Blending datacenters into Wieringermeer nature with biomimicry
Type the word “tree” into a search engine and 4.85 billion results will appear instantly. Search for #tree on Instagram and there would be more than 65 million pictures to scroll through. On Twitter, more than 1,100 tree-related posts were generated just this morning. Each and every one of these posts, pics, and opinions about trees – and every other topic imaginable, for that matter – are saved in data centers.
At the Microsoft datacenter near Middenmeer, Noord-Holland, a team of Microsoft employees have started planting trees outside the facility in addition to the ones stored digitally inside.
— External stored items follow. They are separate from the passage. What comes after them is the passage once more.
grattarolaite (Fe3PO7) [#160], neutral oxygen vacancy (V_O) (3-fold site), 33-atom simulation cell, with respect to the elemental phases by r²SCAN (remark: not the ground state) => energy of formation 3.61 eV
MnY4Ge8 [#25], neutral manganese antisite on the yttrium site (site 4 of 4), 26-atom cell, chemical potentials of the pure elements by PBEsol => energy of formation 3.88 eV
MoTaS4 [#160], neutral sulfur vacancy (V_S) (site 4 of 4), 24-atom simulation cell, with respect to the elemental phases by HSE06+D3(BJ) (remark: doubtful: it includes the strain energy of another functional's geometry) => energy of formation 4.11 eV
TlGeF2Br [#2], neutral thallium vacancy (V_Tl), 30-atom simulation cell, with respect to the elemental phases by r²SCAN (remark: doubtful: it includes the strain energy of another functional's geometry) => energy of formation 2.46 eV
RuTaB [#51], neutral boron vacancy (V_B) (9-fold site), 36-atom simulation cell, with respect to the elemental phases by r2SCAN+SOC (remark: doubtful: it includes the strain energy of another functional's geometry) => energy of formation 1.62 eV
Al6As5Sb [#25], neutral aluminum antisite on the antimony site (Al_Sb), 72-atom simulation cell, with respect to the elemental phases by r²SCAN (remark: doubtful) => energy of formation 2.72 eV
Al3Mn2Si2 [#8], neutral interstitial aluminum (Al_i), 35-atom simulation cell, with respect to the elemental phases by r²SCAN => energy of formation 0.41 eV
Sn2Cd2AsSb3 [#5], neutral cadmium antisite on the arsenic site (Cd_As), 32-atom simulation cell, with respect to the elemental phases by SG4 (remark: doubtful: it includes the strain energy of another functional's geometry) => energy of formation 1.11 eV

This project marks the start of a long-term effort to ensure that datacenters blend into the natural landscape of the Wieringermeer polder.
Local community perspective inspires ecosystem project
Four years ago, Microsoft began construction on our 5,017 square-meter Middenmeer datacenter to fuel the rapid growth of the Netherlands’ digital economy. Because Microsoft is committed to the long-term health of the communities in which we operate and where our employees live and work, we hosted a series of listening sessions to learn about questions and potential concerns. The idea was to understand how the new facility was affecting the lives of people in the area and explore what we could do to be good neighbors. “The goal was to bring together different voices and get multiple perspectives so we could find the convergence points. That’s the discovery process. That’s how great innovation takes root,” said JoAnn Garbin, Director of Innovation, Microsoft. The approach worked. One mutual priority that emerged was the opportunity to ensure that our datacenter fit into the surrounding landscape.
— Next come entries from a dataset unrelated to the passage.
Calculated properties

Crystal, Space group, Functional, CIE 1976 lightness, Color coordinate a*, Colour coordinate b*, C*
YCu3Pd4O12, Im-3, r2SCAN+U, 69, -2, -3, 4
monoclinic Sr₂Pd₃Ga₂, C2/m, DFT (r2SCAN), 75, 4, 9, 10
YIn2Sn, I-4m2, DFT (r2SCAN), 88, -2, 1, 2
orthorhombic SrMg₅In₇, Imm2, DFT (r2SCAN), 90, -1, -2, 2
hexagonal ScAuGe, P-62m, DFT (r2SCAN), 76, 0.00, -1, 1
orthorhombic LaAu₂Sb, Pmmn, DFT (r2SCAN), 77, -1, 6, 6
tetragonal MgIn₄Sn₄, I4/mmm, DFT (r2SCAN), 94, 0.00, -1, 1
monoclinic Ni₄BP, C2/c, DFT (r2SCAN), 77, 1, 6, 6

Crystal; Space group; System; Functional; Remark; Calculated bandgap [eV]; expt.
B2 TiCo; Pm-3m; +2% biaxial strain in the (110) plane; HSE06; doubtful; 0.00; unstrained TiCo (Pm-3m): band gap 0 eV (a metal, no gap)
BeS; P-3m1; -3% biaxial strain in the (0001) plane; N12; -; 3.71; unstrained BeS (F-43m): band gap 5.5 eV
β-RbCuC2; -; -; HSE06; -; 3.17; -
KRhF6; R-3; -; PBEsol; -; 0.00; -
ZrTi; P-3m1; 2 + 2 superlattice; HSE12; -; 0.00; -
BaSnN; P4_2/mmc; -; r2SCAN+SOC; -; 0.00; -
ScPtRh2; P4/mmm; at 10 GPa; PBEsol+DMFT; -; 0.00; -
ordered Hf0.5Zr1.5TaN3; P-6m2; -; PBEsol; -; 0.00; -
gallium oxide; R3m; using the Al2O3 cell parameters; PBEsol; -; 3.07; unstrained Ga2O3 (β, monoclinic): band gap 4.8 eV (approximate)
calcium pyrotantalate; Fd-3m; -; HSE06; -; 3.79; -
TiSiC2; P-4m2; -1.5% uniaxial deformation along [110]; HSEsol; -; 1.51; -
Gd3GaO; Pm-3m; -; HSE12s; not the ground state; 0.00; -
AuScS2; R-3m; -; WC; -; 0.93; -
Rb2PdF5; P4/mmm; +1.2% equibiaxial strain in (100); r2SCAN+SOC; -; 0.00; -
CsKAgF5; Pmmm; -; HSE12s; doubtful: it relaxed to a cell whose proportions differ from the given one's by over 8%; 2.24; -
Ca5OSe4; I-4m2; using the Cd5OSe4 cell parameters; HSE06; -; 3.86; -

Learnings from nature’s own strategies
Using the tools of biomimicry, a practice that learns from and mimics the strategies found in nature to solve human design challenges, the team started by learning how resilient landscapes function in the province of Noord-Holland. They researched local ecology, including native habitat types and biodiversity, soil health, water and air quality, as well as community agricultural practices. Microsoft then took their findings and determined which landscape solutions could be incorporated to enhance the Middenmeer datacenter campus.
Teaming up with local partners
Collaborating closely with a team of local landscape architects, the Microsoft team began the process of installing 150 native trees and 2,300 square meters of shrubs, grasses, and groundcovers around the campus that blend in harmoniously with the Noord-Holland landscape. Peter Mul Boomverzorging, a local landscaper, is overseeing the installation and maintenance of the plantings. The renovation began by prioritizing the side of the campus that abuts the A7 highway, because that’s where the datacenter is most visible to the community. As the trees grow, the facility will be hard to see behind the verdant screen that’s currently being created.
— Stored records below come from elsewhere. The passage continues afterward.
Simulation summary

Q: What does LDA give for CoFe7 (Im-3m)?
A: The mean density of states in a window of roughly ±0.2 eV centred on E_F is 0.927 states/eV per atom, the spin polarization around the Fermi energy is 22.41 % and the largest atomic spin magnetic moment is 2.239 μ_B.

Q: What does PBE give for Hf2SnBaO6 (Amm2) (+1.5% strain along [100], no Poisson relaxation) (remark: doubtful)?
A: The strain energy is 2.660 meV per atom.

Task: estimate the rev-vdW-DF2 result for 2H-BaMnO3 (P63/mmc) (remark: not the ground state).
Answer: net magnetization 0.60 μB per atom

Q: What does PW91 give for ZrAl2SrO6 (P4/mmm)?
A: The directionally averaged hole effective mass (harmonic mean) is 0.788 m_0.

Task: estimate the r²SCAN result for PZT 50/50 (Pmm2).
Answer: volume 13.8 Å³/atom

Task: estimate the LAK result for TaNb2VO8 (Cmm2).
Answer: mean density of states in a window of roughly ±0.4 eV centred on E_F 0.260 states/eV per atom, spin polarization around the Fermi energy 83.83 % and largest atomic spin magnetic moment 2.326 μ_B

Q: What does LAK give for wurtzite manganese(II) oxide (NM calculation) (remark: doubtful: it includes the strain energy of another functional's geometry)?
A: The ΔE vs. FM start is 2662 meV per Mn atom.

Q: What does r²SCAN give for Ti2FeMgO6 (P1)?
A: The theoretical band gap on the k-point mesh, which may exceed the true gap (0 if below 0.1 eV) is 0.71 eV.

Q: What does PBEsol give for In2PAs (I-42d) (+1.5% uniaxial strain along [001])?
A: The volume is 26.8 Å³/atom.

Q: What does PW91 give for Sc3InN4 (P4/mmm)?
A: The volume is 12.0 Å³/atom.

Task: estimate the rev-vdW-DF2 result for ZnSnS2 (P-6m2) (at 1 gigapascals).
Answer: relative volume change -4.704 %

Task: estimate the PET-OMat-S (machine-learned potential) result for layered perovskite distrontium ruthenate (I4/mmm) (+3% (100) biaxial strain).
Answer: strain energy 16.60 meV per atom and mean in-plane stress (negative in compression) 5.968 GPa

Task: estimate the GW (G0W0@PBE) result for rutile HfO2 (P42/mnm).
Answer: theoretical bandgap energy 5.66 eV
In the lab, HfO2 (monoclinic, P21/c) shows a band gap of 5.8 eV.

Q: What does GFN1-xTB (tight binding) give for ordered In0.5Ga0.5N (P3m1) (uniaxial strain ε = -3% along [1-100])?
A: The volume is 14.8 Å³/atom.

Q: What does PBE give for Ba8As4OH2 (I4/mmm) (+1% strain along [001], no Poisson relaxation)?
A: The theoretical bandgap energy is 0.78 eV.

Q: What does LDA give for cubic barium titanate?
A: The theoretical direct gap E_g,dir is 1.822 eV.
Experiment gives it a band gap of 3.41 eV (thermal gap from high-temperature equilibrium conductivity (above 600 C), conductivity minimum vs PO2).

“This project isn’t just about sticking plants in the ground; it’s about learning from nature and finding ways to make our datacenters fit into the landscape. We expect the native plants we chose will mirror a healthy, resilient ecosystem and support biodiversity, improve storm water control, and prevent erosion while reflecting the natural beauty of Noord-Holland,” said Kaitlin Chuzi, Director of Biomimicry, Microsoft.
Step-by-step approach for long-term success
This work began in early March 2022. Developing the landscape at a pace of 75 square meters every day, the team will use the emerging spring season to measure the growth progress and plan for a second wave of planting in October before the frost comes.
“After getting so much valuable feedback from so many members of the community, it’s exciting to begin the planting! I’m already looking forward to the next phase of the project,” said Florien ten Hove, the Netherlands Community Lead at Microsoft. The lessons Microsoft learns from this pilot program will be incorporated into future projects, both here in Noord-Holland and all over the world.